While legislators do pay attention to what the perceived majority of votes want, they obviously do not always base their decisions on it. Judges, who make more law than the legislators do, certainly don’t hold plebescites before issuing decisions.
Some 70% of the population favors SOME KIND of limitation of abortion. The degree varies. Without question, voters in some states would vote to ban abortion, in toto, right now. To what do they, then have to be educated? In some states, they would limit abortion to one degree or another. In some few, perhaps, abortion on demand would be the choice of the people. This is not really about converting people. Virtually unlimited abortion was never adopted by the will of the people.
What it is really about is the decision of five men; the Supreme Court in Roe and its progeny, made for all, without consulting the people at all, and in a manner that they knew would prevent the consciences of the populace from having any effect.
So, it’s really pointless to talk about leaving the law out of the abortion issue until the populace is persuaded. The opinion of the populace has been eliminated from the equation. The real question, and the only one, is whether the makeup of the Supreme Court can be changed. Appointments are made by the President, with the consent of the Senate. So, obviously, it matters what the views of the President and the Senate are.

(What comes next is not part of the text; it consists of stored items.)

Crystal record: TiCu4Al (Cmmm)

The starting structure is a calculated one from the Alexandria database (agm003750823).

Method
We optimised the atoms and lattice with plane-wave r2SCAN in our DFT code, keeping the symmetry. For comparison we relaxed it with PBEsol (our DFT code).

Computing times, on virtual CPUs of a shared AMD EPYC server
Method | k-points | One run
r2SCAN (our DFT code) | 10×10×9 | 65 s on 1 CPU
PBEsol (our DFT code) | 10×10×9 | 35 s on 1 CPU
MS2 (VASP) | 10×10×9 | not given
MS-PBEl (VASP) | 10×10×9 | not given
HSE06 (our DFT code) | 8×8×7 | 45 s on 4 CPUs
HISS+SOC (our DFT code) | 8×8×7 | 1.9 min on 16 CPUs
PBEsol+DMFT (w2dynamics) | 8×10×10 | not given
One run is the wall time to compute the 6-atom cell from scratch, at fixed geometry with those k-points, plus any analysis of its bands, orbitals and charges, which differs between methods. DMFT's k-points and times are for primitive cells, which can have fewer atoms, and one run covers its bands and all the iterations of its loop.

The plasma energy is the unscreened one, from the bands' slopes on the Fermi surface, which was sampled on a fine grid of its own, and not on the k-mesh. It is not the plasmon's energy, which is shifted by transitions between bands. Among metals that have been measured, Drude fits to optical data mostly come within 10% of such values for simple and noble metals. They are up to about 40% lower for transition metals and their compounds, and lower still for strongly correlated ones. The mean over directions is a root mean square. The resistivity is only the part that phonons cause in a perfect, ordered crystal, by the Boltzmann equation with harmonic phonons and no thermal expansion. In tests, half of 74 compounds measured 1.1 to 2 times r2SCAN's value, or 1.2 to 2.1 times PBEsol's, in part from their defects. A quarter measured more, carbides often several times as much, and a few about a third less than was computed. The mean over directions is the inverse of the mean conductivity, and is near a polycrystal's value.

Properties
Formation energy (eV/atom): r2SCAN gives −0.225, PBEsol gives −0.223
Volume per atom (Å³): r2SCAN gives 12.65, PBEsol gives 12.51
Resistivity from phonons at 300 K (mean over directions), in μΩ cm: r2SCAN gives 17.9, PBEsol gives 18.2
Drude plasma energy (mean over directions), in eV: r2SCAN gives 3.70, PBEsol gives 3.61

It has no band gap in r2SCAN. It has none in HSE06 or HISS+SOC either. The force field EAM disagrees on the volume per atom, giving 13.86 Å³. Dynamical mean-field theory (PBEsol+DMFT in w2dynamics; U = 3.7 eV and J = 0.57 eV on Ti d) describes the paramagnet at 600 K. Such results depend on U and J. The paramagnet is a Fermi liquid. It has a mass enhancement of 1.1 and no large unscreened d moment.

Stability
At 0 K, r2SCAN finds no imaginary vibration in a supercell of 288 atoms, though the machine-learned potential MACE-MPA-0 finds a vibration that is very soft or unstable.

Structure
The crystal is orthorhombic (Cmmm). Its primitive cell in extended XYZ format, in Å:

The President and the Senate (as then constituted) approved two justices who, many think, are prolife. Both the President and the senate majority had to at least strongly suspect them of it.

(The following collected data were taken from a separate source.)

LaAu2Al (R-3m)

This crystal was modelled from LaNi2Ga (R-3m) by replacing Ni by Pd, then replacing Ga by Al, then replacing Pd by Au.

We optimised the atoms and lattice with plane-wave r2SCAN in our DFT code, keeping the symmetry. We then ran AM05+SOC (VASP) on the result. For comparison we relaxed it with the hybrid HSE06 (our DFT code) and PBEsol (our DFT code).

Computing times, on virtual CPUs of a shared AMD EPYC server
Method | k-points | One run
r2SCAN (our DFT code) | 10×10×10 | 36 s on 1 CPU
r2SCAN (VASP) | 10×10×10 | not given
PBEsol (our DFT code) | 10×10×10 | 25 s on 1 CPU
AM05+SOC (VASP) | 10×10×10 | not given
mBEEF (VASP) | 10×10×10 | not given
rSCAN (VASP) | 10×10×10 | not given
HSE12s (our DFT code) | 8×8×8 | 44 s on 4 CPUs
HSE06 (our DFT code) | 8×8×8 | 38 s on 4 CPUs
RPA@r2SCAN (VASP) | n/a | not given
One run is the wall time to compute the 4-atom cell from scratch, at fixed geometry with those k-points, plus any analysis of its bands, orbitals and charges, which differs between methods. The RPA's time for a cell covers about twenty starts of its program, on the primitive cell and several k-meshes, which count as one run.

The Fermi velocity is from interpolated bands, which at times puts it 10 to 20% too low. HSE06 tends to make a metal's bands too wide and its moments too large, so a GGA is often nearer to measurement. The density of states is a broadened average over interpolated bands, and can be 20% or more from the value at the Fermi level itself.

The crystal is trigonal, R-3m (No. 166, hexagonal axes), with a = 4.413 Å, c = 16.165 Å. Its sites are Au 6c (0, 0, 0.2141); Al 3b (0, 0, 1/2); La 3a (0, 0, 0).

Property | Method and value
Formation energy (eV/atom) | r2SCAN gives −0.777, HSE06 gives −0.732, PBEsol gives −0.706
Volume per atom (Å³) | r2SCAN gives 22.72, HSE06 gives 22.76, PBEsol gives 22.01
Bulk modulus (GPa) | HSE06 gives 87, PBEsol gives 93
Density of states at E_F (states/eV per atom) | r2SCAN gives 0.71, HSE06 gives 0.67, PBEsol gives 0.81, AM05+SOC gives 0.78
Shear modulus (GPa) | HSE06 gives 25, PBEsol gives 27
Debye temperature from elasticity (K) | HSE06 gives 185, PBEsol gives 193
Highest phonon at Γ (cm⁻¹) | r2SCAN gives 265, HSE06 gives 259, PBEsol gives 271
Mean Fermi velocity (10⁵ m/s) | r2SCAN gives 4.9, HSE06 gives 5.5, PBEsol gives 4.5

It has no band gap in r2SCAN. It has none in HSE12s or HSE06 either.

At 0 K, r2SCAN finds no imaginary vibration at the zone centre. The RPA's numerical error is about 5 meV per atom in a crystal with a clear gap and 15 in one without, or at times three times that, so it doesn't resolve smaller differences. In RPA@r2SCAN (VASP), at the r2SCAN geometry, this crystal's formation energy from the elements is −0.653 eV/atom.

But the Senate has changed, so that the Democrat party controls it. We are now looking at an election that will decide who the President will be. The two Dem candidates have made it clear they will appoint pro-abortion judges. The lone Repub candidate is, at least, a great deal closer to being prolife than are they.
Perhaps the terminology here is a bit excessive. “Liberals” do not generally refer to themselves as “left wing” and “Conservatives” do not generally refer to themselves as “right wing”. There are variations within the ranks of both.

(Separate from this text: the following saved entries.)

Computed properties of PtIrSi (Pm)

This crystal was modelled from PtPdSi (Pm; itself made from Pd2Si by substitution) by replacing Pd by Ir.

VASP relaxed the cell in PBEsol, with PBE PAW potentials (Si, Ir, Pt), a 450 eV cutoff, Gaussian smearing of 0.1 eV. A copy was also relaxed with the machine-learned potential MACE-MPA-0.

Computing times, on virtual CPUs of a shared server
Method | k-points | One run
PBEsol (VASP) | 6×10×6 | 2.5 min on 2 CPUs
r2SCAN (VASP) | 6×10×6 | 3.9 min on 8 CPUs
MACE-MPA-0 | n/a | under 1 s on 1 CPU
One run is the wall time to compute the 9-atom cell from scratch, at fixed geometry with those k-points, plus any analysis of its bands, orbitals and charges, which differs between methods.

The density of states is a broadened average over interpolated bands, and can be 20% or more from the value at the Fermi level itself.

The crystal is monoclinic, Pm (No. 6), with a = 6.149 Å, b = 3.727 Å, c = 6.152 Å, β = 114.5°. Its sites are Si 1a (0.369, 0, 0.673), 1a (0.662, 0, 0.349), 1b (0.006, 1/2, 0.007); Ir 1a (0.260, 0, 0.265), 1a (0.751, 0, 0.010), 1b (0.611, 1/2, 0.628); Pt 1a (0.017, 0, 0.730), 1b (0.937, 1/2, 0.376), 1b (0.387, 1/2, 0.961).

At 0 K, MACE-MPA-0 finds it unstable, with imaginary vibration in a supercell of 72 atoms (down to 41i cm⁻¹).

Method | Formation energy (eV/atom) | Volume per atom (Å³) | Bulk modulus (GPa) | Density of states at E_F (states/eV per atom)
PBEsol | −0.500 | 14.26 | n/a | 0.59
MACE-MPA-0 | −0.486 | 14.41 | 228 | n/a

It has no band gap in PBEsol, and the states at the Fermi level are mainly Ir d and Pt d.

But right now, the more “Liberal” part is the Dem party and the more “Conservative” is the Repub. Since the Dem party is utterly pro-abortion (no, I refuse to acknowledge the difference between ‘pro-choice’ and ‘pro-abortion’, but that’s another subject) and the Repub party is at least largely prolife (no, I refuse to give all ‘life’ issues equal validity with all others; again, another subject) it seems clear that voting Dem is, at present, essentially the same thing as voting for the continued legality of abortion on demand.
Never have I heard any prolife person speak in favor of jailing girls in pigtails. Nor, as I understand it, were women prosecuted for it even before the Supreme Court decided to impose its legality on the nation. Doctors were, and would be, the targets. They are all volunteers; every last one of them. They do not have “tragic circumstances” that reduce their voluntarism. The last I knew, none lived in poverty. Of course, since not every state would ban abortion and some would likely adopt Roe bodily as its law, even they would have states where they could ply their dark trade without fear of the law.
Those who maintain that public attitudes must change before the law regarding abortion should change, should welcome a Supreme Court that overturns Roe and its progeny. Then, and only then, can we find out what attitudes really are. Since those who oppose abortion personally, but who want to wait for a change in attitude would likely see the public in a number of states take a prolife stand, a prolife Supreme Court that would allow them to vote should be their fondest wish. But is it? Is the insistence on some kind of “consensus” a cover or rationalization for a different desire? Or is it a desire to push a “liberal” agenda in other ways, at the sacrifice of prolife values? Or is it simply confusion about it all?
I am not unfamiliar with poverty; not even the poverty of which Nom speaks, which is more a poverty of education and spirit than it is of money. I lived for a time in one of the worst inner city slums I, at least, have ever seen.
I also know immigrants who come here with less education than even slumdwellers have. Some have none at all. I have seen, e.g., Guatemalans who made their way from some jungle clearing through an implacably hostile and cruel Mexico to work here. Some are not so young, either. Look closely at the next roofing crew you see. I can assure you, without any great fear of being proved wrong, that virtually all are illegal as well, and most cannot speak any English at all. (though they can certainly tally up a paycheck) And most, at least that I know, are solidly prolife. Education alone is not really a sufficient explanation of why some people live, unemployed, in miserable circumstances, and have abortion after abortion.
Most definitely it does not explain abortions among middle and upper class women.